My other approach is to set a data node or two to have entire shard allocation and spin up new ingest nodes when scaling (we use ingest pipelines as well). This approach will lead to the data nodes facing the entire indexing and query load. And, this is only a partial scaling solution. Is there a possibility to scale-out and scale-in the data nodes without any data loss?

If there is any other alternative method to scale-out so that indexing and search do not take a performance hit on peak traffic and optimize cost when not used?

I’m not really familiar with AWS Fargate, but I imagine you could have some sort of a hook when you scale down (and shut down a node). If you do, then you can exclude that node from allocation (via shard allocation filtering) then wait for the relocation to finish (i.e. the node will be empty) before shutting it down.

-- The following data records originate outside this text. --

Simulation summary

GaAs (F-43m), [100] tensile deformation with full transverse and shear relaxation
functional: r2SCAN
Ga-As bond length (most elongated bond of this type) under a tensile strain of 27.5%: 2.631 angstrom
Ga-As bond length (most elongated bond of this type) under a tensile strain of 30%: 2.649 angstrom
Ga-As bond length (most elongated bond of this type) under a tensile strain of 32.5%: 2.667 angstrom
Ga-As bond length (most elongated bond of this type) under a tensile strain of 35%: 2.683 angstrom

First-principles data

With a mean-field microkinetic model on rev-vdW-DF2 (worse than guessing on published processes), we obtain for thermal ALD of CoSi2 on Si-terminated CoSi2(111) from Co2(CO)8, then SiCl4, then H2 (doses: 10 Pa for 2 s then 100 Pa for 10 s then 100 Pa for 10 s, with 5 s purges) (remark: this model missed its lab check; growth from the precursor alone may be false; the model has no sink for the precursor's carbon, so any that stays limits growth; no growth of CoSi2, with solid SiC favoured; that may be false, as this functional puts deposition too far uphill) a net Co growth per cycle (100 °C) of 0.00 atoms/nm² and a net Si growth per cycle (100 °C) of 0.00 atoms/nm².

DFT results

When PbZn3S4 [P-43m] is calculated with AM05+U, the electron effective mass m* is 0.34 m_0.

{"compound": "bare α-quartz SiO2(0001), closed by siloxane bridges", "system": "band of the Si-O stretch of O bonded to Hf and Si (mixed with the motion of the slab's own bonds; one mode per cell) at the reacting site after the step HfCl4 → HfCl3* + Cl*, cell area 1.4 nm²", "method": "rev-vdW-DF2", "remark": "the product may have lower forms", "average length of the bonds undergoing the stretching vibration [Å]": 1.619}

When TiBr<sub>2</sub>Cl (Ama2, no. 40) is calculated with HSE12, the computed electronic band gap is 0.00 eV.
TiRh5 (Cmmm) was studied in DFT (PBEsol), where its volume per atom equals 13.7 Å³/atom.
Within rev-vdW-DF2, AuGeZn (F-43m, cubic) is found to have a volume per atom of 19.4 Å³/atom.
Within r2SCAN meta-GGA, CaO$_{2}$Zn (P3$_{1}$21, trigonal) is found to have a volume per atom of 13.7 Å³/atom.
Al$_{2}$Ru$_{3}$W (P4/mmm, tetragonal) was studied in HSE06 hybrid DFT, where its volume per atom equals 13.7 Å³/atom.
Within r2SCAN meta-GGA, AsO$_{6}$SnV (P312, trigonal) (remark: not the ground state) is found to have a volume per atom of 10.4 Å³/atom.
Within PET-OMAD-S (machine-learned potential), Mo$_{5}$Nb$_{3}$ (C2, monoclinic) is found to have a volume per atom of 16.1 Å³/atom.
Within DFT (PBEsol), Ca2C4N4Se3S (P1) is found to have a volume per atom of 17.9 Å³/atom.
Cd$_{2}$HfZn$_{3}$ (P4/mmm, tetragonal) was studied in DFT (PBEsol), where its volume per atom equals 17.2 Å³/atom.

This should work no matter what your sharding strategy is: you mentioned oversharding so you can scale out by the number of shards or having as many replicas as you have nodes. In fact, if you have as many replicas as your number of nodes, things should just work out of the box: it’s just that the extra replicas (for nodes that aren’t up when you’re not completely scaled out) will be unassigned.

@ [radu.gheorghe]
Couple of questions here, I’m also planning to build similar system from scratch.
High Scalable and Available with lot of concurrent users to access the system, could you pl help me with initial understanding of architecture I’m planning to use OpenSearch.

What should be initial implementation POC point?
Can I got with K8s → elk pods deployed on it? or Should I go with vm based ( i guess not recommended for High Scalable and Available )
If I go with K8s what should be my volume mapping? Stateful sets or managed volume to store the db data from elastic search?